There were no rooms in the inn this weekend at Normandy Farms Family Camping Resort in Foxboro, so we drove in the rain in rush-hour stop-and-go Boston-area traffic to reach a secluded state park in Hingham, Massachusetts. We are one of about four RVs here at Wompatuck State Park, which used to be used for testing artillery in World War II but now is a pretty woods where the camping sites are far apart, thus fairly private.

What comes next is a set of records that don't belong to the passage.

- platinum palladium germanide PtPdGe (P4/nmm, no. 129): DFT (PBEsol) calculated band gap 0.00 eV
- magnesium iron germanide MgFe₆Ge₄ (R3̄m, no. 166), (0001) surface plane, 6.5 Å thick: SevenNet-l3i5 (machine-learned potential) surface energy 1.36 J/m2
- Ca₂Cu₂AsSb (P6̄m2, no. 187): DFT (PBEsol) bulk modulus 63 GPa
- vanadium silver gallium carbide V₄AgGaC₂ (P6̄m2, no. 187): HSE06 hybrid DFT density of states within about 0.4 eV of the Fermi level 0.405 states/eV per atom
- NbCoNiAl (F-43m), (110) surface, 10.4 Å film: r2SCAN meta-GGA (remark: doubtful) work function 4.43 eV
- TiW₂Mn intermetallic (F4̄3m, no. 216): MACE-MPA-0 (machine-learned potential) lowest optical phonon at the zone centre (negative if imaginary) 168.6 cm⁻¹
- indium gallium aluminum nitride InGa₅Al₂N₈ (P4̄m2, no. 115), carbon-for-nitrogen substitution (C_N) (next to 1 Al and 3 Ga), 1 in every 16 substituted: r2SCAN meta-GGA lattice constant a 6.427 Å, lattice constant c 4.530 Å, mean distance from the doped site to its 4 nearest neighbours 1.971 Å, change in volume per atom 0.836 %
- CdSnS2 (P4/mmm), neutral H interstitial, 32-atom cell, from the pure elements: rVV10 defect formation energy 1.18 eV
- Co3Cu4Ni (Pm): EAM (force field) bulk modulus 142 GPa
- AgNCO (Cmcm, no. 63), silicon-for-oxygen substitution (Si_O), 12.5% Si doping: MN15 (remark: doubtful) calculated widest gap near the Fermi level 2.472 eV; vs experiment: undoped AgNCO (Cmcm): optical gap = 4.0 eV (optical)
- cesium sodium fluoride CsNa₂F₃ (Immm, no. 71), (010) surface plane, 9.1 Å thick: DFT-LDA calculated smallest direct gap 4.942 eV
- sodium barium iridium hydride NaBaIrH₆ (F4̄3m, no. 216), nickel-for-iridium substitution (Ni_Ir), 1 in every 4 substituted: HSE06 hybrid DFT (remark: doubtful: the k-mesh, or the interpolation on it, may be too coarse) net spin moment of the cell 0.250 μB, largest spin moment on one atom 0.109 μB
- titanium iridium phosphide TiIrP (P6̄2m, no. 189), (101̄0) surface plane, 21.5 Å thick: vdW-DF2 work function 4.36 eV
- HfZr₃Ta₂W₂Si₄ (Pm, no. 6): r2SCAN meta-GGA volume 17.3 Å³/atom
- Al₃AsSb₂ (P6₃mc, no. 186): DFT (PBEsol) bulk modulus 58 GPa
- hafnium selenide HfSe₃ (P2₁/m, no. 11), copper-for-hafnium substitution (Cu_Hf), 1 in every 8 substituted: rVV10 density of states within about 0.4 eV of the Fermi level 0.297 states/eV per atom
- SrCo₂Ga₅ intermetallic (Immm, no. 71), (100) surface plane, 9.9 Å thick: r2SCAN+rVV10 work function 4.07 eV
- Ag3Te2 (P-421m): MS-B86bl density of states within about 0.2 eV of the Fermi level 0.766 states/eV per atom
- Mg2PbMnO6 (R3): PBEsol+SOC calculated band gap 0.92 eV
- Mg₂Ge₂PAs₃ (C2, no. 5), silicon-for-germanium substitution (Si_Ge), 1 in every 8 substituted: DFT (PBEsol) substitution energy -0.29 eV
- Sn₂Si₅GeC₂ (Cm, no. 8): PET-OMAD-S (machine-learned potential) elastic Debye temperature 341.7 K
- SbAlTe₃ (P1̄, no. 2): DFT-LDA calculated gap between filled and empty levels 0.057 eV
- RhPt2Al3 (P4/mmm), (110) surface, 8.2 Å film: r2SCAN meta-GGA density of states within about 0.2 eV of the Fermi level 0.339 states/eV per atom
- Sr3Ga4 (Immm): HSE06 hybrid DFT calculated band gap 0.00 eV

I'm having fun exploring the towns outside of Boston during this phase of the ramble, because when I grew up in Wayland I never came to these places. Hingham? I heard about it in WBZ Radio traffic reports. Foxboro? Before the football stadium was built there, I'm not sure I'd ever heard of it. This early sense of geography is tribal. As a boy, I had a vague sense that those who lived 40 minutes away were not "our people" and that they might not take kindly to our intruding on their affairs. But now I'm rolling across New England in a 32-foot motorhome, a goofy Denver tourist wherever I go, so why not check out some of those tribal territories I never knew as a kid? This could lead anywhere: Hull? Revere? Swamscott?

It helps that I'm reading Conrad's Heart of Darkness, which evokes the terrors of traveling into Africa with cannibals as crew on the little river steamer, looking for Mr. Kurtz.

For now, we will make a Volvo foray into deepest, darkest Hingham to find the heart of darkness at a coffee shop with WI-FI.